- [Page excerpt]
%%
Process aims to strip ammonia from wastewater
Ruthenium and copper catalyze a more environmentally friendly way to
produce essential chemical

Date:
May 2, 2022
Source:
Rice University
Summary:
Engineers have developed a high-performance nanowire catalyst that
pulls ammonia and solid ammonia (fertilizer) from nitrate, a common
contaminant in industrial wastewater and polluted groundwater.



FULL STORY ==========================================================================
A dash of ruthenium atoms on a mesh of copper nanowires could be one
step toward a revolution in the global ammonia industry that also helps
the environment.


========================================================================== Collaborators at Rice University's George R. Brown School of Engineering, Arizona State University and Pacific Northwest National Laboratory
developed the high-performance catalyst that can, with near 100%
efficiency, pull ammonia and solid ammonia -- aka fertilizer -- from
low levels of nitrates that are widespread in industrial wastewater and polluted groundwater.

A study led by Rice chemical and biomolecular engineer Haotian Wang
shows the process converts nitrate levels of 2,000 parts per million
into ammonia, followed by an efficient gas stripping process for ammonia product collection.

The remaining nitrogen contents after these treatments can be brought
down to "drinkable" levels as defined by the World Health Organization.
%%
Using the article on stripping ammonia from wastewater, answer these questions:
1. What date is given for the article?
2. Who led the study?
3. Which organization's definition of "drinkable" levels is used?

- [Recorded information]
%%
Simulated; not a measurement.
{"formula": "SiS2", "space_group": "P2_1/c", "property": "point defect", "of": {"defect": "Si on S's site", "site": ["S", "4e", 0.4054, 0.1372, 0.5843]}, "method": {"name": "HSE06 supercell at one k-point, with the atoms held where r²SCAN left them after a search in PBEsol, and corrected for its size", "program": "VASP 6.6.1, with our DFT code for the band gap and the permittivities, and pydefect 0.10.1 for the correction"}, "notes": ["VASP then ran HSE06 on six of the defect's structures and on the perfect cell, with the atoms held. Those are the states that were stable in r²SCAN or might become so, and the hybrid hasn't tested any other charge. The valence-band top is the perfect cell's highest level, moved by r²SCAN's step from its k-point to the true top, and the gap of 3.9 eV is HSE06's by our DFT code.", "Only the nearest neighbours are listed, so longer bonds may be left out.", "The remaining notes are on the crystal's structure and ground state.", "The gap in r²SCAN is typically 20 to 30% too narrow, by our tests."], "caution": "Some of these results are doubtful; see the notes after them.", "values": {"host_band_gap_eV": 3.86, "stable_charges": [2, 1, 0, -1], "transition_levels": [{"charges": "+2/+1", "above_valence_band_eV": 0.97, "below_conduction_band_eV": 2.89}, {"charges": "+1/0", "above_valence_band_eV": 1.22, "below_conduction_band_eV": 2.64}, {"charges": "0/-1", "above_valence_band_eV": 2.87, "below_conduction_band_eV": 0.99}]}, "structure": {"cell": {"a": 7.39, "b": 7.52, "c": 15.081, "beta": 101.89}, "sites": [["Si", "4e", 0.0591, 0.1406, 0.3365], ["Si", "4e", 0.1966, 0.1294, 0.6645], ["Si", "4e", 0.3653, 0.1295, 0.0009], ["S", "4e", 0.0863, 0.611, 0.9036], ["S", "4e", 0.0894, 0.1276, 0.921], ["S", "4e", 0.2242, 0.6228, 0.2308], ["S", "4e", 0.2554, 0.1409, 0.2495], ["S", "4e", 0.4054, 0.1372, 0.5843], ["S", "4e", 0.4143, 0.6184, 0.5713]], "relaxed_in": "r²SCAN", "starting_structure": "a calculated one from the Materials Project"}, "ground_state": {"method": "r²SCAN", "program": "our DFT code", "energy_above_hull_meV_per_atom": 18, "magnetic_order": "none"}, "notes_on_the_results": {"notes": ["Charges from +2 to −2 were calculated, in a supercell of 72 atoms whose images lie 10.5 Å apart. There, at one mean-value k-point, away from Γ, VASP relaxed 18 defect structures with PBEsol, and then, with r²SCAN, the best at each charge that the defect held. A relaxation stops, often at its first step in the second functional, once it is predicted to gain under 4 meV more in the first or 8 meV in the second, and that gain is counted. One that runs out of steps may have up to 50 meV left. The size correction (after Kumagai and Oba) uses a static permittivity of 5.5 to 6.4 by axis. Of three sites it is on the one that is lowest at a charge of −2, by 0.30 and 0.59 eV in PBEsol. Its other charges were started only there, and on another site its levels may differ. Of the six sites that S has, only three were calculated.", "As the Fermi level rises through the gap, the defect's charge goes from +2 to +1, then 0, then −1. (+2/+1) lies 0.97 eV above the valence-band top and 2.89 eV below the conduction-band bottom. (+1/0) lies 1.22 eV above the valence-band top and 2.64 eV below the conduction-band bottom. (0/−1) lies 2.87 eV above the valence-band top and 0.99 eV below the conduction-band bottom.", "Counting from the valence-band top, the study from r²SCAN's energies, in the same gap, has (+2/+1) at 0.91 eV; (+1/0) at 1.29 eV; (0/−1) at 2.74 eV.", "At a charge of −1, with one unpaired electron and 69% of the atoms' spin on one Si, it has 2 Si at 2.31 Å, where S had 2 Si at 2.15 Å, and lies 0.4 Å off the site. At a charge of 0, it has 2 Si at 2.25 to 2.34 Å and 1 S at 2.37 Å, where S had 2 Si at 2.15 Å, and lies 0.8 Å off the site. At a charge of +1, with one unpaired electron and 49% of the atoms' spin on one Si, it has 2 Si at 2.26 to 2.35 Å and 1 S at 2.31 Å, where S had 2 Si at 2.15 Å, and lies 1.1 Å off the site. At a charge of +2, it has 2 S at 2.26 to 2.33 Å and 2 Si at 2.29 to 2.38 Å, where S had 2 Si at 2.15 Å, and lies 1.5 Å off the site.", "HSE06 often makes so wide a gap too narrow, by a few tenths of an eV or, in the widest, by over 2 eV, so levels may lie further from one edge or both than is given, and one just inside the true gap may be missed.", "The remaining notes are on the crystal's structure and ground state.", "The crystal lies 18 meV per atom above another structure of this formula, one built by analogy with a form of GeS₂, in space group P2_1/c too, whose strongest bonds, judged by their lengths, form layers.", "Another structure of this formula, a measured one (COD 1010272) in space group Ibam, whose strongest bonds, judged by their lengths, form chains, lies 16 meV per atom below the crystal."], "on_the_method": {"known_error": "This sort of defect wasn't checked systematically, but donors' levels deeper than 0.1 eV were 0.3 eV from measured ones on average, and anion vacancies' 0.5 eV."}}, "run_times": {"this_property": ["Our DFT code, r²SCAN single point (36 atoms, 12 k-points): 10 s on 4 vCPUs (AMD EPYC).", "Our DFT code, HSE06 single point with band energies (36 atoms, 9 k-points, bands at 1 k-point): 1.7 min on 32 vCPUs (AMD EPYC).", "Our DFT code, r²SCAN single point with band energies (36 atoms, 24 k-points, bands at 4 k-points): 14 s on 16 vCPUs (AMD EPYC).", "Our DFT code, r²SCAN DFPT Γ-point phonons, permittivity and Born charges with their ground state (36 atoms, 12 k-points, further k-points of its own for the field's response): 2.0 min on 16 vCPUs (AMD EPYC).", "pydefect, finite-size charge corrections, 32 runs: 2 to 6 s each on 4 vCPUs (AMD EPYC), summing to 93 s.", "Its runs, timed or not, include those on the perfect crystal, and the semilocal search for the defect's structures."]}}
%%
- [Response for this exercise]
1. May 2, 2022
2. Haotian Wang, a chemical and biomolecular engineer at Rice
3. The World Health Organization's